§ Required action:
Use the passage on the song cycle for voice and cello to answer these.
(a) Which interval is especially prominent in the cello part?
(b) What technique do both voice and cello use in Autumn?
(c) Which two songs contain the most rhythmic contrasts?

*** Passage ***

I employ bowing techniques such as sul tasto (bowing over the fingerboard for a feathery, soft quality), sul ponticello (bowing close to the bridge for a glassy, metallic sound) and tremolo (rapid, shallow bow changes for a nervous, intense quality) and combine them with special articulations such as pizzicato (plucking instead of bowing), glissando (audibly sliding into or away from a pitch) and double/triple stops (2 or 3 note chords) to enrich the timbral palette. The interval of a fifth is especially prominent in the cello part; from the opening notes, the interval threads its way through the songs, and finally ends the cycle a minor third down from the opening.

 

As in the majority of my music, the meters are driven by the text, creating a fluid musical line. Autumn is the most atmospheric, interweaving a long descending vocal line with the rich colors of the cello. In this song, both voice and cello utilize pitch bending, a technique widely employed in and evocative of traditional Japanese koto music. If I thought.. and You Ask Me contain the most rhythmic contrasts, while the melismatic qualities of the voice are explored in You Ask Me and Just Us. The song cycle draws to a close as both voice and cello soar together in a combination of happiness and sadness.

*** End of Passage ***
*** Exercise data ***

Computed values

Al$_{2}$InSc$_{3}$N$_{6}$ [C2] | rev-vdW-DF2 | electron effective mass m* 0.47 m₀
Nb2O5 [Pmmn] | PBE | ΔE$_{f}$ -2.64 eV per atom; vs lab value: Nb2O5 (phase not stated): formation enthalpy -1910 kJ/mol, or -2.83 eV/atom (298 K)
In$_{9}$Co$_{4}$Y$_{11}$ [Cmmm] | PBE | lattice parameter a 14.46 Å | cell length b 21.65 Å | lattice parameter c 3.638 Å; vs lab value: a = 14.386, b = 21.576, c = 3.628 Å (295 K, powder X-ray diffraction, on the paper's own axes)
FeS [P6$_{3}$/mmc], at 2 GPa | PBEsol (remark: doubtful) | electronic density of states near the Fermi level (within about 0.2 eV) 0.974 states/eV per atom | average Fermi velocity 2.746 10⁵ m/s
ordered CdTe$_{0.25}$S$_{0.75}$ [P-43m], +0.8% uniaxial strain along [111] | LDA | electron effective mass m* 0.07 m₀
ordered Zr$_{0.5}$Ti$_{0.5}$TaSi$_{2}$ [Pmm2] | AM05 | electronic density of states near the Fermi level (within about 0.2 eV) 0.502 states/eV per atom
PdBa$_{2}$O$_{3}$ [Immm], +3% biaxial strain in the (001) plane | r2SCAN | atomic volume 18.3 Å³ per atom; vs lab value: unstrained PdBa2O3 (Immm): volume 17.39 Å³/atom (diffraction)
ordered In$_{0.5}$Ga$_{0.5}$P$_{0.25}$Sb$_{0.75}$ [Amm2], +2.4% biaxial strain in the (001) plane, other dimensions held | PBE+D3 | strain energy 10.12 meV/atom | average of the two in-plane principal stresses (tension taken as positive) 2.350 GPa
ErNi9P5 [P63/mmc] | PBE | atomic volume 12.8 Å³ per atom
PbSb$_{2}$O$_{6}$ [R-3m], at 4.5 GPa | PET-OMat-S (machine-learned potential) | atomic volume 13.0 Å³ per atom; vs lab value: PbSb2O6 (P-31m) at ambient pressure: volume 14.54 Å³/atom (diffraction)
diamond cubic Si [Fd-3m] | SCC-DFTB (tight binding) | theoretical electronic band gap 1.27 eV; vs lab value: band gap 1.12 eV (diamond structure)
Pb$_{4}$C$_{3}$Ge [P-43m], -0.75% uniaxial strain along [110] | PBE | electronic density of states near the Fermi level (within about 0.2 eV) 0.202 states/eV per atom | strain energy 0.393 meV/atom | stress along the uniaxial loading direction (positive for tension) -0.666 GPa
Ga4TeSe3 [P3m1] | GLLB-SC | harmonic average of the effective mass of holes over crystal directions 0.195 m₀
Nb$_{2}$Zr$_{4}$CN$_{5}$ [P-3m1] | LDA | electronic density of states near the Fermi level (within about 0.4 eV) 0.283 states/eV per atom
Bi$_{3}$Sb [R3m], +1.5% biaxial strain in the (0001) plane, other dimensions held | PET-OMAD-S (machine-learned potential) | strain energy 4.464 meV/atom | average of the two in-plane principal stresses (tension taken as positive) 1.373 GPa
HfSTe, isolated sheet | r2SCAN (remark: doubtful) | valence band maximum below the vacuum level 4.83 eV
Ni5ZnO8 [F-43m] | PBE+U | lattice parameter a 8.299 Å
zinc-blende GaAs [F-43m] | GW (G0W0@PBE) | theoretical electronic band gap 0.60 eV; vs lab value: band gap 1.43 eV (bulk)
hexagonal BN, at 1 GPa | PBE (remark: doubtful) | harmonic average of the effective mass of holes over crystal directions 0.920 m₀
GeSi$_{5}$ [Cm], +1.2% biaxial strain in the (001) plane | PBEsol | strain energy 3.603 meV/atom | average of the two in-plane principal stresses (tension taken as positive) 2.165 GPa
Ti$_{3}$WSe$_{3}$Te$_{5}$ [P3m1], on the lattice of WMo3Se3Te5 | PBE | electronic density of states near the Fermi level (within about 0.4 eV) 0.621 states/eV per atom
PdNiGeSi [Pm] | PET-OMat-S (machine-learned potential) | incompressibility 135 GPa
ordered Sc$_{0.5}$In$_{0.5}$N [R-3m], +1.5% uniaxial strain along [0001] | r2SCAN | theoretical minimum direct band gap 2.867 eV
γ-Nb$_{4}$N$_{3}$ [I4/mmm], +3% biaxial strain in the (100) plane | PBEsol | atomic volume 12.3 Å³ per atom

*** End of Exercise data ***

§ Response below:
(a) The fifth
(b) Pitch bending
(c) If I thought.. and You Ask Me